How else can this device connect to solve a problem or create convenience?
How can I start to target and integrate their experiences across all sorts of contexts — location, emotion, buying stage, activity, etc.?
4. Get ready to interpret (even more) data: Setting aside the inevitable questions of personal data and privacy, Snodgrass acknowledges that the grand promise of wearables depends on a Holy Grail of marketing: a team and plan that are able to make profitable heads or tails of data. No company is currently broadcasting its intention to sell the data generated from wearables, but Snodgrass insists it’s only a matter of time: “Even if you have great analytics, you’re still gonna need somebody on your team to be able to interpret what that means. Refining data is going to be even worse, because all of the data will be about a human being. So your people are going to be interpreting intent, when in reality, you just got a bad data set or misunderstood what it meant.”
Wearable contenders
Google Glass:
In a category of its own, Glass is Google’s two-year experiment in wearable tech. While still not widely available to consumers, Glass has helped Google test the market and make important refinements to Google Now — an intelligent personal assistant (i.e., voracious data gatherer) that will power the next generation of wearable tech devices.
Wearable fitness trackers:
Wearable fitness technologies have gained the broadest acceptance among consumers. The challenge is whether consumers will continue to buy limited-function devices when their smartphones can deliver a lot of the same value.
Fitbit Flex
Jawbone Up
Shine Fitness Tracker
Watches:
Wearable tech watches are often designed as smartphone extenders, allowing users to see messages and caller ID without taking out their phones — and are the category where fashionistas are making their mark.
Metawatch Frame
Pebble Steel
Samsung Galaxy Gear & Gear Fit
Jewelry:
While still in its infancy, wearable tech jewelry offers highly targeted functionality. For example, the NFC Ring can be used to unlock doors and mobile devices.

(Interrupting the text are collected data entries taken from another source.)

trigonal PbAlPO5 in P31 / ML-r²SCAN / Debye temperature from the first moment of the phonon density of states 881 K
K6P2O5(AsO4)2 in C2/c / ML-r2SCAN shifted to the HSE06 gap / n(0) 1.56
rhombohedral C11H12FN3O in R3m / ML-r2SCAN+rVV10 / incompressibility K 14 GPa
CaLa2ReB2 in P21 / ML-r²SCAN / bulk/shear modulus ratio 2.1
MgZr9ZnNi2Pb2O24 in Cm / ML-r2SCAN+U / Curie–Weiss θ -13 K
tetragonal LiMg2AlSe4 in I-42m / ML-r2SCAN+rVV10 and r2SCAN / (e_31,f²/ε)_max 1.0 GPa
(110) monoclinic Ca2ZnSiSe2O2 surface in C2, from the bulk band edges / ML-HSE06 / conduction band minimum below the vacuum level 2.3 eV
monoclinic Y3Cu3As2P3Se3S3 in P21/c / ML-r2SCAN+rVV10 / E(VB) − E(VB−1) 0.02 eV
hexagonal Pt2Si3(0001)/trigonal Ta2C(01-11) stack / ML-r2SCAN+rVV10 / Φ(Pt2Si3) − Φ(Ta2C) -0.1 eV
orthorhombic RhIr2Pt in Pmm2 / ML-r²SCAN / energy of cohesion 6.3 eV/atom
CaLa2Po4 in P2/m / ML-r2SCAN+rVV10 shifted to the HSE06 gap / Δn at 589 nm 0.5
orthorhombic Ti2B in Pbcn / ML-r²SCAN / energy of cohesion 5.7 eV/atom
monoclinic Pr2UN3 in C2/m / ML-r2SCAN+rVV10 (remark: 4f moments left out) / magnetic polarization J 0.00 T
VPO5 in P212121 / ML-HSE06, of the electrons alone, at long wavelengths / optical refractive index 2.0
monoclinic CaMgPtS3 in C2/m / ML-r²SCAN / largest gap in the vibrational density of states (VDOS) 6 cm-1
triclinic V6InO17 in P1 / ML-r2SCAN+rVV10 and r2SCAN / maximum polar-mode LO frequency ω_LO 1063 cm-1
tetragonal O2Pd3ZnGa4 in P-4m2 / ML-r²SCAN / absorption cross section per unit volume of a small sphere in water from 700 to 1350 nm 5.6 μm²/μm³
tetragonal Tl2CuWO6 in I4/m / ML-r2SCAN+U / E-modulus 110 GPa
triclinic LiCuMgSiS4 in P1 / ML-HSE06 / total magnetic moment per atom 0.00 Bohr magnetons per atom
tetragonal Sr7Nb2Fe2Ni4Pd4 in P-42m / ML-r²SCAN / d(log moment)/d(log volume) 0.6
monoclinic BaSnGeO5 in C2/c / ML-r²SCAN / below-bandgap Fresnel reflectance 0.09
tetragonal Cs8Nb6O19 in I4/m, T/K = 300 / ML-r²SCAN / lattice contribution to the thermal conductivity 0.6 W m⁻¹ K⁻¹
LiCa2IO6 in P21/c / ML-r²SCAN / vib. free energy (600 K) -41 meV atom⁻¹
hexagonal Cr4GaFe5SN3 in P-6m2 / ML-r²SCAN / interband part of Im ε(ω) at a photon energy of 1.5 eV 26
orthorhombic Ba2ZnSn3 in Pmm2 / ML-r²SCAN / ρλ 32 ×10⁻¹⁶ Ω m²
K2Rb7U4I3Br21 in R3 / ML-r2SCAN+U / magnetic polarization J 0.03 T
hexagonal Nd3AgGeO7 in P63 / ML-r2SCAN+rVV10 (remark: 4f levels left out) / band-gap shift per unit pressure 13 meV/GPa
orthorhombic PrLuH2O4 in Cmc21 / ML-r2SCAN+U+rVV10 shifted to the HSE06 gap / index of refraction n for 589 nm light 1.9
a-Sn0.54N0.34H0.12 (mass density 2.024 g cm⁻³) / ML-r2SCAN+rVV10 (remark: a learned potential made the glass; the potential biases the coordination) / average coordination number 4
hexagonal RuZn2Ga in P63/mmc / ML-r²SCAN / optical dielectric constant (imaginary part, 633 nm) 13
trigonal CrSe2 in P-3m1 / ML-optB86b-vdW / FM stabilisation energy against the most favourable competing order 17 meV per magnetic atom
hexagonal Ti6AlIn7Pd4Pt2 in P-6 / ML-r²SCAN / reflectivity for light of wavelength 450 nm 49 %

{"formula": "Ta3Cr/a-HfO2", "xc": "ML-r2SCAN", "remark": "a learned potential made the glass; this method failed a lab check", "effective work function [eV]": 3.75}
{"formula": "ReAl/a-HfO2", "xc": "ML-r2SCAN", "remark": "a learned potential made the glass; this method failed a lab check", "effective work function [eV]": 3.65}
{"formula": "CuOs/a-ZrO2", "xc": "ML-r2SCAN", "remark": "a learned potential made the glass; this method failed a lab check", "effective work function [eV]": 4.19}
{"formula": "crystalline Hf3ZrC4/a-SiO2", "xc": "ML-r2SCAN", "remark": "a learned potential made the glass; this method failed a lab check", "effective work function [eV]": 4.38}
{"formula": "crystalline Rh3Nb/a-ZrO2, with 4.5 O/nm² at the interface", "xc": "ML-r2SCAN", "remark": "a learned potential made the glass; this method failed a lab check", "effective work function [eV]": 4.64}
{"formula": "PtNi/a-SiO2", "xc": "ML-r2SCAN", "remark": "a learned potential made the glass; this method failed a lab check", "effective work function [eV]": 4.79}
{"formula": "Lu3Hf/a-Al2O3", "xc": "ML-r2SCAN", "remark": "a learned potential made the glass; this method failed a lab check", "effective work function [eV]": 3.41}
{"formula": "Pd3Cu/a-HfO2", "xc": "ML-r2SCAN", "remark": "a learned potential made the glass; this method failed a lab check", "effective work function [eV]": 4.79}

Machine-learning estimates for possibly hypothetical materials (not calculations):

Crystal  Method  Remark  Reversible work per unit area to separate the interface into two free surfaces [J/m^2]
ruthenium diboride-type OsB2(110)/Sn(100) interface  ML-r2SCAN+rVV10  this method failed a lab check  1.81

ML-r2SCAN+rVV10 predicts that tetragonal BeGa2Te4 in No. 121 has a F_vib(298 K) of -31 meV per atom. ML-r²SCAN predicts that tetragonal TaO(VO4) in No. 85 has a F_vib(298 K) of 48 meV per atom.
A fitted model's guesses for real and hypothetical materials.

ML-r²SCAN + SOC predicts that Mg2Ir2Se5 (space group P-3m1) has a CB spin splitting of 0.0 meV. ML-r²SCAN + SOC predicts that rhombohedral Co₂Ge₃Te₃ (space group R3̄, No. 148) has a CB spin splitting of 0.0 meV. ML-r²SCAN + SOC gives C10H8ZnN6S2 (space group Cmce) a CB spin splitting of 0.0 meV. ML-r²SCAN + SOC gives monoclinic BiInH₂F₈ (space group C2/m, No. 12) a CB spin splitting of 0.0 meV.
# Neural-network predictions for known or invented materials

According to ML-r²SCAN+rVV10, melt-quenched amorphous Ge35Te2Se57S6 (remark: a learned potential made the glass) has a mean bond length of 2.380 Å.

According to ML-HSE06, an oxygen-site vacancy (VO) in BaC6ON8 (Imm2, #44) (remark: further charges may be stable) has a transition level below conduction band (0/-1) of 0.78 eV.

{"formula": "LaAl(BO3)2", "sg": "C2", "xc": "ML-r2SCAN, without spin-orbit coupling, over all directions", "CBM effective mass [m_0]": 2.71}
{"formula": "CrHf2O5C", "sg": "Pc, monoclinic", "xc": "ML-r2SCAN+U", "CBM effective mass [m_0]": 5.1}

Learned estimates of DFT results for possibly hypothetical materials.

Lu3Zr9B4 [P-3c1, no. 165] by ML-DFT (r2SCAN) -> imaginary part of the dielectric constant due to interband transitions at 1.25 eV 29.0
Nb5Al4 [P63/mcm, no. 193] by ML-DFT (r2SCAN) -> imaginary part of the dielectric constant due to interband transitions at 1.25 eV 35.5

Formula, Symmetry, Case, Method, Remark, Result
GeBiTeO₆, "C2/c, monoclinic", -, ML-HSE06, -, estimated band gap E_g 1.40 eV
"crystalline AlTaN₂/a-HfSiO₄, with 2 interfacial O atoms per nm²", -, -, ML-r2SCAN, a learned potential made the glass; this method failed a lab check, effective work function 4.48 eV
NiLa₄Sb₅, "P4̄m2, tetragonal", "neutral Ni vacancy (V_Ni), at the Ni-rich extreme", ML-r2SCAN+rVV10, -, E_f 0.28 eV
V₂Cr₂AlLiO₈, "C222₁, orthorhombic", -, ML-HSE06, -, estimated band gap E_g 2.73 eV
"Mg₀.₂₅Zn₀.₇₅O/ZnO heterojunction, (0001) orientation, at the in-plane lattice constant of Al₀.₈₁₂₅Ga₀.₁₈₇₅N", -, -, ML-HSE06 + spin-orbit coupling, this method failed a lab check, barrier height for holes going from the first layer to the second layer -0.23 eV
BeGa5SiBN8, P-42m, -, ML-r2SCAN, -, bulk modulus B 220 GPa
W₂Pt₁₂Fe₆GaZn₃, "Pnc2, orthorhombic", -, ML-r2SCAN, -, bulk modulus B 223 GPa
Sn₂Sc₂Sr, "P6₃/mmc, hexagonal", -, ML-HSE06, -, estimated band gap E_g 0.00 eV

Estimates, from a fitted model

# ML-estimated band gap [eV]; ML-estimated bulk modulus K [GPa]; ML-estimated formation enthalpy per atom [eV/atom]
Cd3Si2 is 0.61, 64, 0.08
Cd₂ZnS₃ (Cmc2₁) is 2.7, 65, -0.8
Ga₃S₈Tl₄Y is 2.4, 33.5, -0.9
Ag₇GeS₅Br is 1.4, 48.7, -0.26
TiSO is 1.2, 90, -2.3
BaTbAgSe₃ is 2.1, 48.4, -1.7
SrGa₂SnS₆ (P1) is 2.8, 38.7, -1.1
RbSnPS5 is 2.6, 18.6, -0.72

So, start simple… but start
At a time when the marketing function is already going through seismic shifts, it can be easy to glaze over this not yet fully formed tech category. Kathleen Schaub, Vice President of International Data Corporation’s CMO Advisory Service, helped bring me back to this harsh reality. For many CMOs, particularly those in B2B settings, wearables are still the bailiwick of techies doing “look-at-the-cool-future” conference talks. Schaub explains, “CMOs are facing enormous change tasks in the next few years… absorbing some 78 categories of automation; getting whole companies to think like a customer; shifting from a media silo structure to one that is more systems-oriented and adaptive; integrating data, content, and interactions into more holistic customer experiences; making marketing more accountable to the business and revenue generation.”
Are CMOs really going to add wearable strategy to that list? Perhaps the very fact that the technology and its applications do still feel so sci-fi offers guidance: For marketers, this is the time to dabble in low-risk experiments and back-of-the-napkin brainstorms to ask some tough questions. What will an even, slow rise of these sensors and devices — and (perhaps more importantly) the network between them — do to our customers’ and clients’ expectations? How will they add to the mounting pressure to be customer-driven and data-driven?
We all know how hard it is to change behavior. But that doesn’t mean we won’t have to adapt to changing behaviors.